In this article, we will dive deep into every intricacy of the Transformer model including: Positional Encoding, Attention Mechanisms, Masking, Encoder Layer, and Decoder Layer.

By the way, this is a must-read for anyone learning the attention-based models: Attention Is All You Need

I have also tried to implement the Transformer from scratch using PyTorch: The-Transformer-Model

1. Positional Encoding

In sequence to sequence task, the relative order of your data (the ordering of words in sentences) is extremely important to derive the semantic meaning of the inputs. And while training sequential neural networks such as RNN, we feed our inputs into the model in order. Therefore, information regarding the order of data is fed automatically into the model. However, in the Transformer network using multi-head attention, we feed the data all at once. And while this significantly reduces training time, there is absolutely no information about the order of our data. That is when Positional Encoding comes into play. We can encode the positions of your inputs and pass them into the network using these sine and cosine formulae:

PE_{(pos, 2i)}= sin\left(\frac{pos}{{10000}^{\frac{2i}{d}}}\right)

PE_{(pos, 2i+1)}= cos\left(\frac{pos}{{10000}^{\frac{2i}{d}}}\right)

Where $d$ is the dimension of the word embedding and positional encoding.

We can intuitively think positional encodings as a feature that contains information about the relative ordering of words. The sum of the positional encoding and word embedding is ultimately what is fed into the model. If you just hard code the positions in, say by adding a matrix of 1's or whole numbers to the word embedding, the semantic meaning is distorted, since the word embedding is distorted.

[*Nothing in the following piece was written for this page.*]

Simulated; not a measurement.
{"what": "The passage of one Na atom through graphene with a divacancy whose 4 rim atoms are replaced by O.", "series": ["Metals through graphene with a divacancy whose 4 rim atoms are replaced by O (the metal changes)", "Na through openings in graphene (the opening changes)"], "method": "Plane-wave PAW DFT in our DFT code, with a smooth cutoff about 540 eV, Gaussian smearing of 0.05 eV, a dipole correction and a search for lower electronic states at each minimum and top. Structures, and every value that names no other method, are from r²SCAN+rVV10 on a shifted 2×2 k-mesh, at its own lattice constant. The values of HSE06+rVV10, rev-vdW-DF2, RPBE are single points at those structures, and not their own minima or saddles. HSE06's rVV10 has our DFT code's own fitted damping. RPBE has no dispersion. Each value under energies includes the change that r²SCAN+rVV10 gave on a shifted 4×4 k-mesh. The periodic cell is neutral, with one guest, and the sheet free-standing, with no substrate, metal film or field. Energies are static, with no zero-point or thermal terms, and with collinear spin and no spin–orbit coupling.", "search": "The learned potential PET-MAD-S 1.6 proposed the structures: it dropped the atom on up to ten spots of each face (or of one, where they're alike) and put it at 16 random places in the sheet, all within 2.5 Å of the defect's middle, and relaxed 6 ways through, of which 1 had its minima relaxed in DFT. The minima and tops given here were then relaxed in r²SCAN+rVV10, with every atom free and the cell fixed, the tops by a climbing elastic band. The atom was also dropped into the widest channel in r²SCAN+rVV10 itself. The path is the lowest over all those hops, which may be joined through copies by symmetry. Hops that looked far lower than the highest weren't climbed. No path was tried on which the atom stays behind in place of one of the sheet's, so a lower route may exist.", "lab_check": "The barriers are unchecked, as we found no measured one for a metal's passage through a known opening. Against related measurements, mostly on supported sheets or bulk crystals, r²SCAN+rVV10 missed two of our marks. Taking a top under the free atom's energy plus 0.3 eV as passable, it gave 4 of 5 reported outcomes (3 of them inferred with DFT's help), but not the only one that was blocked, Au at bilayer silica. For K on graphene it gave a binding 46% (0.46 eV) stronger, and a height just over 7% lower, than those on graphite, against marks of 25% and 7%. It met our marks on 6 bond lengths in graphene's holes (1.2% off on average; 4 are EXAFS fits of N-doped carbon powders) and on adatoms' sites and magnetism (5 of 6 right, but not Co's site).", "known_errors": "The search can miss a lower path or minimum. A second one, with other random starts and twice the effort, moved 5 of 58 random cases' barriers by over 0.1 eV: one down by 0.4 eV (53%), and four up by 8 to 14%. Another learned potential led DFT to a barrier over 0.1 eV lower in 2 of 27 (by 4 to 5%), and to such a deeper minimum in 1 of 28 (by 7% of its binding). Cells about twice as large moved 10 barriers by 0.05 eV on average (1.5% of their mean, but 45% of the smallest), and their binding energies by up to 7%, though the cases that depend most on the k-mesh weren't among them. In 4 cases VASP, on the same structures, differed by up to 0.02 eV in the barrier (at most 8%) and up to 0.13 eV in the binding energy (29% of that one).", "definitions": "A minimum counts if the guest has pulled none of the sheet's atoms from its place and lies within 3.3 Å of the defect's axis, or else only where no other was found. A landing is the lowest such one that an atom dropped from that side relaxed into, which can lie within the sheet, or at which the proposed paths stopped at over 0.5 Å from the middle on that side, if the way from there has the same top. A barrier is the path's top over that landing, so it leaves out the energy to get away again afterwards. The binding energy is the free atom's and the empty sheet's, less that of the deepest minimum that counts, which needn't lie on the path. A height is over the sheet's middle plane, as that lies about the atom. The solid metal is bcc Na.", "empty_sheet": {"cell": "C66O4", "unstrained_lattice_constant_A": 2.455, "faces_are_alike": true, "widest_straight_channel_radius_to_the_nuclei_A": 1.9, "buckling_A": 0.01, "cell_moment_muB": {"r²SCAN+rVV10": 0.0, "HSE06+rVV10": 0.0, "rev-vdW-DF2": 0.0, "RPBE": 0.0}, "work_function_of_the_upper_face_eV": 3.96, "about": "This is the lowest form that was found from starts near the plain cut. One whose atoms have hopped to other sites could be lower.", "largest_move_as_the_opening_relaxed_A": 0.1}, "free_atom_moment_muB": {"r²SCAN+rVV10": 1.0, "HSE06+rVV10": 1.0, "rev-vdW-DF2": 1.0, "RPBE": 1.0}, "energies": {"barrier_from_above_eV": {"r²SCAN+rVV10": 0.97, "HSE06+rVV10": 0.95, "rev-vdW-DF2": 0.99, "RPBE": 1.1}, "binding_energy_eV": {"r²SCAN+rVV10": 1.82, "HSE06+rVV10": 1.71, "rev-vdW-DF2": 1.54, "RPBE": 1.11}, "top_over_the_free_atom_eV": {"r²SCAN+rVV10": -0.85, "HSE06+rVV10": -0.76, "rev-vdW-DF2": -0.55, "RPBE": -0.01}, "deepest_minimum_over_the_solid_metal_eV": {"r²SCAN+rVV10": -0.68}, "top_over_the_solid_metal_eV": {"r²SCAN+rVV10": 0.28}, "deepest_minimum_over_an_adatom_on_the_perfect_sheet_eV": {"r²SCAN+rVV10": -0.89, "HSE06+rVV10": -0.91, "rev-vdW-DF2": -0.83, "RPBE": -0.67}, "top_over_an_adatom_on_the_perfect_sheet_eV": {"r²SCAN+rVV10": 0.08, "HSE06+rVV10": 0.04, "rev-vdW-DF2": 0.16, "RPBE": 0.43}}, "agreement": {"barrier_from_above": "The 4 functionals span 0.15 eV (15% of r²SCAN+rVV10's value), and agree on the sign.", "binding_energy": "The 4 functionals span 0.71 eV (39% of r²SCAN+rVV10's value), and agree on the sign.", "top_over_the_free_atom": "The 4 functionals span 0.84 eV (99% of r²SCAN+rVV10's value), and agree on the sign."}, "rates": {"about": "log₁₀ of the passages a second of an atom at the upper landing, by Arrhenius's law with an assumed, and not calculated, attempt frequency of 10¹³ per second. It leaves out getting away on the far side, and the atom's leaving by easier ways.", "at_100_C": {"r²SCAN+rVV10": -0.1, "HSE06+rVV10": 0.2, "rev-vdW-DF2": -0.4, "RPBE": -1.9, "spread_in_decades": 2.0}, "at_400_C": {"r²SCAN+rVV10": 5.7, "HSE06+rVV10": 5.9, "rev-vdW-DF2": 5.6, "RPBE": 4.8, "spread_in_decades": 1.1}}, "landing_from_above": {"height_A": 1.28, "nearest_neighbours_A": {"O": [2.26, 2.26, 2.26, 2.26]}, "guest_hirshfeld_moment_muB": 0.0, "guest_bader_charge_e": 0.92, "largest_move_of_a_sheet_atom_A": 0.12, "cell_moment_muB": {"r²SCAN+rVV10": 0.0, "HSE06+rVV10": 0.0, "rev-vdW-DF2": 0.0, "RPBE": 0.0}, "about_the_moments": "On the finer k-mesh r²SCAN+rVV10 gives the cell 0.45 μB, so these moments, and the splitting of any levels, come partly from the coarser one.", "work_function_of_the_upper_face_eV": 3.08}, "top_of_the_path": {"height_A": -0.0, "nearest_neighbours_A": {"O": [2.02, 2.02, 2.02, 2.02]}, "guest_hirshfeld_moment_muB": 0.0, "guest_bader_charge_e": 0.88, "largest_move_of_a_sheet_atom_A": 0.45, "cell_moment_muB": {"r²SCAN+rVV10": 0.0, "HSE06+rVV10": 0.0, "rev-vdW-DF2": 0.0, "RPBE": 0.0}, "about_the_moments": "On the finer k-mesh r²SCAN+rVV10 gives the cell 0.44 μB, so these moments, and the splitting of any levels, come partly from the coarser one.", "work_function_of_the_upper_face_eV": 3.59, "energy_of_bending_the_sheet_alone_eV": 0.64}, "path": {"about": "From above to below, in r²SCAN+rVV10, without the finer mesh. Energies count from the landing from above, and the images' include the smearing's entropy.", "steps": [{"minimum_eV": 0.0, "height_A": 1.28, "nearest_neighbours_A": {"O": [2.26, 2.26, 2.26, 2.26]}}, {"hop": "climbed", "top_eV": 0.96, "images_height_A": [1.28, 1.15, -0.0, -1.01, -1.28], "images_eV": [0.0, 0.11, 0.96, 0.15, 0.0], "images_cell_moment_muB": [0, 0, 0, 0, 0]}, {"minimum_eV": 0.0, "height_A": -1.28, "nearest_neighbours_A": {"O": [2.26, 2.26, 2.26, 2.26]}}], "crosses_this_far_from_the_axis_A": 0.0}, "structures": {"about": "Cartesian positions in Å, from r²SCAN+rVV10, of the guest and of 24 of the sheet's atoms about its way.", "cell": [[14.728, 0.0, 0.0], [-7.364, 12.755, 0.0], [0.0, 0.0, 14.0]], "empty": ["C -1.78 2.49 0.00", "O -0.58 1.81 0.00", "C -1.82 3.88 0.00", "C 1.82 -3.88 0.00", "O 0.58 -1.81 0.00", "C 1.78 -2.49 0.00", "O 1.86 0.41 0.00", "C 3.04 -0.30 0.00", "C 0.63 2.48 0.00", "C 1.84 1.78 0.00", "C 0.63 3.90 0.00", "C 2.98 -1.72 0.00", "C 4.27 0.37 0.00", "C 3.06 2.49 0.00", "C -4.27 -0.37 0.00", "C -4.30 -1.79 0.00", "C -3.06 -2.49 0.00", "C -3.04 0.30 0.00", "O -1.86 -0.41 0.00", "C -2.98 1.72 0.00", "C -0.63 -3.90 0.00", "C 0.59 -4.62 0.00", "C -1.84 -1.78 0.00", "C -0.63 -2.48 0.00"], "landing_from_above": ["Na 0.00 0.00 1.33", "C -1.79 2.50 0.05", "O -0.56 1.82 0.11", "C -1.82 3.89 0.02", "C 1.82 -3.89 0.01", "O 0.56 -1.82 0.11", "C 1.79 -2.50 0.05", "O 1.85 0.43 0.11", "C 3.06 -0.31 0.05", "C 0.64 2.51 0.02", "C 1.85 1.81 0.02", "C 0.63 3.92 -0.02", "C 2.98 -1.72 0.04", "C 4.28 0.37 0.03", "C 3.08 2.51 -0.01", "C -4.28 -0.37 0.02", "C -4.31 -1.79 0.00", "C -3.08 -2.51 -0.02", "C -3.06 0.31 0.05", "O -1.85 -0.43 0.11", "C -2.98 1.72 0.04", "C -0.63 -3.92 -0.03", "C 0.60 -4.63 -0.01", "C -1.85 -1.81 0.01", "C -0.64 -2.51 0.01"], "top_of_the_path": ["Na 0.00 0.00 0.00", "C -1.81 2.52 0.15", "O -0.58 1.89 0.44", "C -1.83 3.90 0.12", "C 1.83 -3.90 -0.12", "O 0.58 -1.89 -0.44", "C 1.81 -2.52 -0.15", "O 1.93 0.44 0.44", "C 3.08 -0.31 0.15", "C 0.65 2.53 0.28", "C 1.86 1.82 0.28", "C 0.64 3.93 0.19", "C 2.98 -1.72 0.00", "C 4.29 0.37 0.12", "C 3.09 2.52 0.19", "C -4.29 -0.37 -0.12", "C -4.31 -1.79 -0.16", "C -3.09 -2.52 -0.19", "C -3.09 0.31 -0.15", "O -1.93 -0.44 -0.44", "C -2.98 1.72 0.00", "C -0.64 -3.93 -0.19", "C 0.60 -4.63 -0.16", "C -1.87 -1.82 -0.28", "C -0.65 -2.53 -0.28"]}, "run_times": ["relaxation with r²SCAN+rVV10 in our DFT code (2 atoms): 4 s on 8 vCPUs (AMD EPYC).", "starting structures, relaxed by the learned potential PET-MAD-S 1.6 (70 atoms): 58 s on 4 vCPUs (AMD EPYC).", "r²SCAN+rVV10 relaxations in our DFT code, with searches for lower electronic states, 7 runs (70 to 71 atoms): 95 to 258 s each on 16 vCPUs (AMD EPYC).", "a search for resting places and paths, by the learned potential PET-MAD-S 1.6 (71 atoms): 299 s on 8 vCPUs (AMD EPYC).", "r²SCAN+rVV10 climbing elastic band in our DFT code, with a search for lower electronic states at its top (71 atoms): 245 s on 16 vCPUs (AMD EPYC).", "single points in our DFT code, with searches for lower electronic states, by r²SCAN+rVV10, rev-vdW-DF2, RPBE, 4 runs (1 to 71 atoms): 58 to 468 s each on 16 vCPUs (AMD EPYC).", "HSE06+rVV10 single point in our DFT code, started from r²SCAN+rVV10's, with searches for lower electronic states, 4 runs (1 to 71 atoms): 13 to 37 s each on one H200.", "single points in our DFT code, with searches for lower electronic states, by r²SCAN+rVV10 (70 atoms): 90 s on 16 vCPUs (AMD EPYC).", "r²SCAN+rVV10 relaxation of the solid metal in our DFT code (1 atoms): 17 s on 8 vCPUs (AMD EPYC)."]}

Conversely, the values of the sine and cosine equations are small enough (between -1 and 1) that when you add the positional encoding to a word embedding, the word embedding is not significantly distorted, and is instead enriched with positional information. Using a combination of these two equations helps your Transformer network attend to the relative positions of your input data.

1.1 Sine and Cosine Angles

Although the sine and cosine positional encoding equations use different indices (2i for sine and 2i+1 for cosine), both share the same underlying term:

\theta(pos, i, d) = \frac{pos}{10000^{\frac{2i}{d}}}

Example:

PE_{(pos, 0)} = \sin\left(\frac{pos}{10000^{\frac{0}{d}}}\right) \quad\text{and}\quad PE_{(pos, 1)} = \cos\left(\frac{pos}{10000^{\frac{0}{d}}}\right)

Here, solving 2i = 0 or 2i+1 = 1 both give (i = 0), meaning the angle is identical for the sine–cosine pair.
This pairing occurs across all dimensions, forming matched sine and cosine curves — a property central to how positional encodings preserve relative position information.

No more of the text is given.